Deiss has amassed three massive books of business cards because, even with eBay and bringatrailer.com, listings for tractors and parts aren’t as digitized as one would think. Instead, you have to know where to look. Each vendor, most of whom Deiss is on a first-name basis with, has a specialty in a certain make or model and can spit out facts and information on the fly.
After explaining this, Deiss gives me a cheeky smile. “The 1965 Ford 6000 Commander. It was such a failure that Ford will not acknowledge that tractor existed. It’s not in any of the catalogs,” he says, adding that the company still has very little information on the model. When he was hired to restore one—complete with its quirky Select-o-speed transmission, a precursor to the automatic—he had to scour the United States and Canada for parts. “A goofball like me who wants to restore one? I bought up every new old stock part I could find. I’m literally the last person to have been able to restore one of those.”
Deiss does everything but engine rebuilding in-house, charging a few hundred dollars for minor work to upwards of $30,000 for a complete restoration, depending on the availability of parts and the condition of the tractor. One of his projects is now on display at the Pioneer Museum in Roseau, Minnesota.
Deiss does run-of-the-mill maintenance, too, squeezing in neighborhood tractors when a farmer is late for harvest and can’t get one to start up. With that, he can name most of his friends’ tractor loyalties.
Once, he restored a rare red 1937 Graham-Bradley. The model was only made for two years and sold in the Sears, Roebuck & Co. catalog. But its Art Deco-style lines were a little too advanced for the conservative market and the style fizzled out. The owner remembered driving the new tractor onto the farm in Braham, Minnesota, when he was eight; Deiss restored it to its former glory. “When they’re restored, they’re so bright and attractive,” he says. “They were really painted and made to catch your eye.”
Deiss aims to please the owners who hire him, but he has another motive in mind: inspiring the next generation of tractor enthusiasts. He says that when he goes to big tractor shows across the state, the average age of the attendees climbs a little higher each year. After he converted his 1945 Allis-Chalmers W-C, he got his daughter Jennielle into tractor pulling. She won a slew of ribbons and eventually took her wedding photos on it. He also helped launch the Youth Tractor Restoration Program and opens up his shop for teens to help work on the annual raffle tractor for the Almelund Threshing Show, which Deiss has donated the restoration for since 1998. He’s noticed that, when given a chance, even non-farm kids are eager to get their hands greasy and help wrestle off the gigantic tires.

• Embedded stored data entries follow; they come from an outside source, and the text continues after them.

BaTeS3 (#33) by ML-r²SCAN+rVV10 shifted to the HSE06 gap → predicted blueshift of the absorption onset from the bandgap 0.16 eV
B7O3N5 (R3m) by ML-r²SCAN shifted to the HSE06 gap → predicted blueshift of the absorption onset from the bandgap 1.23 eV
FrSnO(NO4) (#2) by ML-r²SCAN+U shifted to the HSE06 gap → predicted blueshift of the absorption onset from the bandgap 0.38 eV
C2H10Co2F4N2O6As2 (#15) by ML-r²SCAN+rVV10 shifted to the HSE06 gap → predicted blueshift of the absorption onset from the bandgap 0.18 eV
Rb6Ca2Sb3O3F19 (#14) by ML-r²SCAN shifted to the HSE06 gap → predicted blueshift of the absorption onset from the bandgap 0.40 eV
Ti12H6N18ORb2 (#2) by ML-r²SCAN+rVV10 shifted to the HSE06 gap → predicted blueshift of the absorption onset from the bandgap 0.19 eV
KTlW2O8 (#164) by ML-r²SCAN shifted to the HSE06 gap → predicted blueshift of the absorption onset from the bandgap 0.16 eV
CdInAlSe4 (#60) by ML-r²SCAN+rVV10 shifted to the HSE06 gap → predicted blueshift of the absorption onset from the bandgap 0.15 eV
NaLiSnWN4 (#82) by ML-r²SCAN+rVV10 shifted to the HSE06 gap → predicted blueshift of the absorption onset from the bandgap 0.32 eV
K2SrMnSnBr4 (C2/m) by ML-r²SCAN+rVV10 shifted to the HSE06 gap → predicted blueshift of the absorption onset from the bandgap 0.13 eV
VSnO(PO4) (#2) by ML-r²SCAN+U shifted to the HSE06 gap → predicted blueshift of the absorption onset from the bandgap 0.12 eV
Cu2RbAgF6 (#225) by ML-r²SCAN shifted to the HSE06 gap → predicted blueshift of the absorption onset from the bandgap 0.13 eV
Li2CaSiS4 (#121) by ML-r²SCAN+rVV10 shifted to the HSE06 gap → predicted blueshift of the absorption onset from the bandgap 1.01 eV
LaIClF (#160) by ML-r²SCAN shifted to the HSE06 gap with spin–orbit coupling → predicted blueshift of the absorption onset from the bandgap 0.08 eV
Li8Ag4H12S3O9 (Cmm2) by ML-r²SCAN shifted to the HSE06 gap → predicted blueshift of the absorption onset from the bandgap 0.45 eV
TlVO3 (#14) by ML-r²SCAN shifted to the HSE06 gap → predicted blueshift of the absorption onset from the bandgap 0.07 eV
K3Sc3TiO8 (#1) by ML-r²SCAN shifted to the HSE06 gap → predicted blueshift of the absorption onset from the bandgap 0.14 eV
Tl2PbI2Br4 (#12) by ML-r²SCAN+rVV10 shifted to the HSE06 gap → predicted blueshift of the absorption onset from the bandgap 0.23 eV
Sn2InBr5 (#14) by ML-r²SCAN+rVV10 shifted to the HSE06 gap → predicted blueshift of the absorption onset from the bandgap 0.15 eV
Li2MnSnS4 (#33) by ML-r²SCAN shifted to the HSE06 gap → predicted blueshift of the absorption onset from the bandgap 0.08 eV
Lu4BiAu10F45 (#5) by ML-r²SCAN shifted to the HSE06 gap → predicted blueshift of the absorption onset from the bandgap 0.11 eV
ordered Ba1.5Sr1.5Al2As4 (#15) by ML-r²SCAN+rVV10 shifted to the HSE06 gap → predicted blueshift of the absorption onset from the bandgap 0.38 eV
Cs3Al2As3 (P21/m) by ML-r²SCAN+rVV10 shifted to the HSE06 gap → predicted blueshift of the absorption onset from the bandgap 0.25 eV
C4H14O8P2Pb (#15) by ML-r²SCAN+rVV10 shifted to the HSE06 gap → predicted blueshift of the absorption onset from the bandgap 0.12 eV
Sr2YCoO5 (#57) by ML-r²SCAN+U shifted to the HSE06 gap → predicted blueshift of the absorption onset from the bandgap 0.09 eV
Ba6Sn7S20 (#15) by ML-r²SCAN+rVV10 shifted to the HSE06 gap → predicted blueshift of the absorption onset from the bandgap 0.17 eV
C14H20N4Se (#4) by ML-r²SCAN+rVV10 shifted to the HSE06 gap → predicted blueshift of the absorption onset from the bandgap 0.04 eV
Sr(AsF6)F (#2) by ML-r²SCAN+rVV10 shifted to the HSE06 gap → predicted blueshift of the absorption onset from the bandgap 0.42 eV
CuY4WO8 (#65) by ML-r²SCAN shifted to the HSE06 gap → predicted blueshift of the absorption onset from the bandgap 0.39 eV
C20H20CuF6N4Au (#82) by ML-r²SCAN+rVV10 shifted to the HSE06 gap → predicted blueshift of the absorption onset from the bandgap 0.13 eV
C10H8Cl2CdO2 (C2/c) by ML-r²SCAN+rVV10 shifted to the HSE06 gap → predicted blueshift of the absorption onset from the bandgap 0.10 eV
Tl2CdBr3F (#71) by ML-r²SCAN+rVV10 shifted to the HSE06 gap → predicted blueshift of the absorption onset from the bandgap 0.37 eV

“Ninety-five percent of the tractors I restore are ‘the family tractor.’ They’re the last thing left of the family farm. Farms are businesses these days, and tractors aren’t made like they used to be,” Deiss says. He says that often, tractors were sold off at farm auctions, but decades later, he’s heard of families tracking down their long-lost machinery. A newspaper or Craigslist ad later, and they’ll often turn up with a phone call: “‘By golly. I think I have your tractor!’” says Deiss. “There’s a lot of nostalgia that comes in here.”
Today’s huge farm machinery is made to make life easier, with GPS and automatic detection handling every step of the growing season. In many ways, little vintage tractors are obsolete. But with each one that rolls out of his shop, Deiss is preserving a bit of farming culture and a simpler way of life.
“I can walk into any tractor show, look 100 yards down the aisle, and know instantly, ‘I did that tractor,’” he says. “I might not recognize the owner at all, but I never forget a tractor.”